→ **Task objective**: Go through the listing below and reproduce it word for word.

→ **Given information**:
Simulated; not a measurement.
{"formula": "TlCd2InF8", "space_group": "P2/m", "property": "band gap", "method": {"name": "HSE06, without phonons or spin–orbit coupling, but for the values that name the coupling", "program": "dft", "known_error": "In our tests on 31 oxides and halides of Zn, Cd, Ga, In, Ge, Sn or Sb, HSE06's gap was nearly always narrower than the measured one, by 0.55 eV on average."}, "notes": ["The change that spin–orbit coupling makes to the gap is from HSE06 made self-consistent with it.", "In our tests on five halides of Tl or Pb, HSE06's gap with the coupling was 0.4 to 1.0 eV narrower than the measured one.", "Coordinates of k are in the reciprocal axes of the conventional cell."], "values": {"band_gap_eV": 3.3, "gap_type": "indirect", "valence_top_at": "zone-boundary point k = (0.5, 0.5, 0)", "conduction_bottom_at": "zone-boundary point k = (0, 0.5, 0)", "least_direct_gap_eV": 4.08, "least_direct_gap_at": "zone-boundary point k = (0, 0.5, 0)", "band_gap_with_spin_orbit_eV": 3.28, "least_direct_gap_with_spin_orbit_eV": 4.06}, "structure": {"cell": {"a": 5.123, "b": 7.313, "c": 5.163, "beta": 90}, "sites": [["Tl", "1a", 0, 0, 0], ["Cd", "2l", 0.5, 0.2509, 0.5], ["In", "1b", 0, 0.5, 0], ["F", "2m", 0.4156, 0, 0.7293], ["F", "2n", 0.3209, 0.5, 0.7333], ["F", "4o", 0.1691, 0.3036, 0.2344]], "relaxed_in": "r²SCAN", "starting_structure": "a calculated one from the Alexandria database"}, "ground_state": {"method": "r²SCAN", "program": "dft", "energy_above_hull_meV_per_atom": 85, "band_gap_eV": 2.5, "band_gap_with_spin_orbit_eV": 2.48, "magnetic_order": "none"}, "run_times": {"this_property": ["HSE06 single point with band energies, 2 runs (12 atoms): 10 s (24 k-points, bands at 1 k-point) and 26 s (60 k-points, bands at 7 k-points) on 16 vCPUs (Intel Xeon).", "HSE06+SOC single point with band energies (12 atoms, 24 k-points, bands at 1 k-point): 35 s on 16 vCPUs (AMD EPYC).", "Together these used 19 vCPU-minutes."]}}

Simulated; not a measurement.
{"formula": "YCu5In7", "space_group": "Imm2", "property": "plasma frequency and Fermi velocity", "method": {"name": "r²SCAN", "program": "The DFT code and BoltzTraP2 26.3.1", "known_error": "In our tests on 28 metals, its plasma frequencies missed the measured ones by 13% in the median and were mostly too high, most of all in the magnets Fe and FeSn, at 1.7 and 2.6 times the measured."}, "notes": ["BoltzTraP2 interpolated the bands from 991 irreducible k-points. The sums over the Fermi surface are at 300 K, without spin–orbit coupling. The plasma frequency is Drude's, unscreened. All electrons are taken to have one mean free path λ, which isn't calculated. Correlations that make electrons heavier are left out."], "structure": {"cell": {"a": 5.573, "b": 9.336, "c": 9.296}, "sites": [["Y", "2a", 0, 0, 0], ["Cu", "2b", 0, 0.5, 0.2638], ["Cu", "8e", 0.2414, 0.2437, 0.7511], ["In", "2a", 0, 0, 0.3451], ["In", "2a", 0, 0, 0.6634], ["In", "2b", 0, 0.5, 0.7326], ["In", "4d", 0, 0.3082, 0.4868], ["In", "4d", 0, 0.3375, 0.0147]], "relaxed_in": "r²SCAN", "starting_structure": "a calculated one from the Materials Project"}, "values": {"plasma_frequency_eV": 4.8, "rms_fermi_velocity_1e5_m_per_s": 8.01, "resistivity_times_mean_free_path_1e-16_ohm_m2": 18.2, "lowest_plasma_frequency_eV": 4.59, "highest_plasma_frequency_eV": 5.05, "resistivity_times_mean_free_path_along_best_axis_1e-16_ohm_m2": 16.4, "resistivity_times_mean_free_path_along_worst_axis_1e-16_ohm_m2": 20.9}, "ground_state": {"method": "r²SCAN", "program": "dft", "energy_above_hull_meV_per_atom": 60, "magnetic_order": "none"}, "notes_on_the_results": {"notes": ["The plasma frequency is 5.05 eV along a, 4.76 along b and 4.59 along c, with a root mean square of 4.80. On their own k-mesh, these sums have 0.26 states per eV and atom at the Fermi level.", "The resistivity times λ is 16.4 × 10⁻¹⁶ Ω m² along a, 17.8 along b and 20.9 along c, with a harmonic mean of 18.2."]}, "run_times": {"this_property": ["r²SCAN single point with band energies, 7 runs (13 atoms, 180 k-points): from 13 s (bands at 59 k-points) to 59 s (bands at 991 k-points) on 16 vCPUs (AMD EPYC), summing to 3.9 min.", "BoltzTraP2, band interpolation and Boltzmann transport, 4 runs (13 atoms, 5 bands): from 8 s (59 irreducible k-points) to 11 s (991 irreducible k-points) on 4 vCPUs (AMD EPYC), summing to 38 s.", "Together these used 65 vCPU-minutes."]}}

→ **Exercise result**:
Simulated; not a measurement.
{"formula": "TlCd2InF8", "space_group": "P2/m", "property": "band gap", "method": {"name": "HSE06, without phonons or spin–orbit coupling, but for the values that name the coupling", "program": "dft", "known_error": "In our tests on 31 oxides and halides of Zn, Cd, Ga, In, Ge, Sn or Sb, HSE06's gap was nearly always narrower than the measured one, by 0.55 eV on average."}, "notes": ["The change that spin–orbit coupling makes to the gap is from HSE06 made self-consistent with it.", "In our tests on five halides of Tl or Pb, HSE06's gap with the coupling was 0.4 to 1.0 eV narrower than the measured one.", "Coordinates of k are in the reciprocal axes of the conventional cell."], "values": {"band_gap_eV": 3.3, "gap_type": "indirect", "valence_top_at": "zone-boundary point k = (0.5, 0.5, 0)", "conduction_bottom_at": "zone-boundary point k = (0, 0.5, 0)", "least_direct_gap_eV": 4.08, "least_direct_gap_at": "zone-boundary point k = (0, 0.5, 0)", "band_gap_with_spin_orbit_eV": 3.28, "least_direct_gap_with_spin_orbit_eV": 4.06}, "structure": {"cell": {"a": 5.123, "b": 7.313, "c": 5.163, "beta": 90}, "sites": [["Tl", "1a", 0, 0, 0], ["Cd", "2l", 0.5, 0.2509, 0.5], ["In", "1b", 0, 0.5, 0], ["F", "2m", 0.4156, 0, 0.7293], ["F", "2n", 0.3209, 0.5, 0.7333], ["F", "4o", 0.1691, 0.3036, 0.2344]], "relaxed_in": "r²SCAN", "starting_structure": "a calculated one from the Alexandria database"}, "ground_state": {"method": "r²SCAN", "program": "dft", "energy_above_hull_meV_per_atom": 85, "band_gap_eV": 2.5, "band_gap_with_spin_orbit_eV": 2.48, "magnetic_order": "none"}, "run_times": {"this_property": ["HSE06 single point with band energies, 2 runs (12 atoms): 10 s (24 k-points, bands at 1 k-point) and 26 s (60 k-points, bands at 7 k-points) on 16 vCPUs (Intel Xeon).", "HSE06+SOC single point with band energies (12 atoms, 24 k-points, bands at 1 k-point): 35 s on 16 vCPUs (AMD EPYC).", "Together these used 19 vCPU-minutes."]}}

Simulated; not a measurement.
{"formula": "YCu5In7", "space_group": "Imm2", "property": "plasma frequency and Fermi velocity", "method": {"name": "r²SCAN", "program": "The DFT code and BoltzTraP2 26.3.1", "known_error": "In our tests on 28 metals, its plasma frequencies missed the measured ones by 13% in the median and were mostly too high, most of all in the magnets Fe and FeSn, at 1.7 and 2.6 times the measured."}, "notes": ["BoltzTraP2 interpolated the bands from 991 irreducible k-points. The sums over the Fermi surface are at 300 K, without spin–orbit coupling. The plasma frequency is Drude's, unscreened. All electrons are taken to have one mean free path λ, which isn't calculated. Correlations that make electrons heavier are left out."], "structure": {"cell": {"a": 5.573, "b": 9.336, "c": 9.296}, "sites": [["Y", "2a", 0, 0, 0], ["Cu", "2b", 0, 0.5, 0.2638], ["Cu", "8e", 0.2414, 0.2437, 0.7511], ["In", "2a", 0, 0, 0.3451], ["In", "2a", 0, 0, 0.6634], ["In", "2b", 0, 0.5, 0.7326], ["In", "4d", 0, 0.3082, 0.4868], ["In", "4d", 0, 0.3375, 0.0147]], "relaxed_in": "r²SCAN", "starting_structure": "a calculated one from the Materials Project"}, "values": {"plasma_frequency_eV": 4.8, "rms_fermi_velocity_1e5_m_per_s": 8.01, "resistivity_times_mean_free_path_1e-16_ohm_m2": 18.2, "lowest_plasma_frequency_eV": 4.59, "highest_plasma_frequency_eV": 5.05, "resistivity_times_mean_free_path_along_best_axis_1e-16_ohm_m2": 16.4, "resistivity_times_mean_free_path_along_worst_axis_1e-16_ohm_m2": 20.9}, "ground_state": {"method": "r²SCAN", "program": "dft", "energy_above_hull_meV_per_atom": 60, "magnetic_order": "none"}, "notes_on_the_results": {"notes": ["The plasma frequency is 5.05 eV along a, 4.76 along b and 4.59 along c, with a root mean square of 4.80. On their own k-mesh, these sums have 0.26 states per eV and atom at the Fermi level.", "The resistivity times λ is 16.4 × 10⁻¹⁶ Ω m² along a, 17.8 along b and 20.9 along c, with a harmonic mean of 18.2."]}, "run_times": {"this_property": ["r²SCAN single point with band energies, 7 runs (13 atoms, 180 k-points): from 13 s (bands at 59 k-points) to 59 s (bands at 991 k-points) on 16 vCPUs (AMD EPYC), summing to 3.9 min.", "BoltzTraP2, band interpolation and Boltzmann transport, 4 runs (13 atoms, 5 bands): from 8 s (59 irreducible k-points) to 11 s (991 irreducible k-points) on 4 vCPUs (AMD EPYC), summing to 38 s.", "Together these used 65 vCPU-minutes."]}}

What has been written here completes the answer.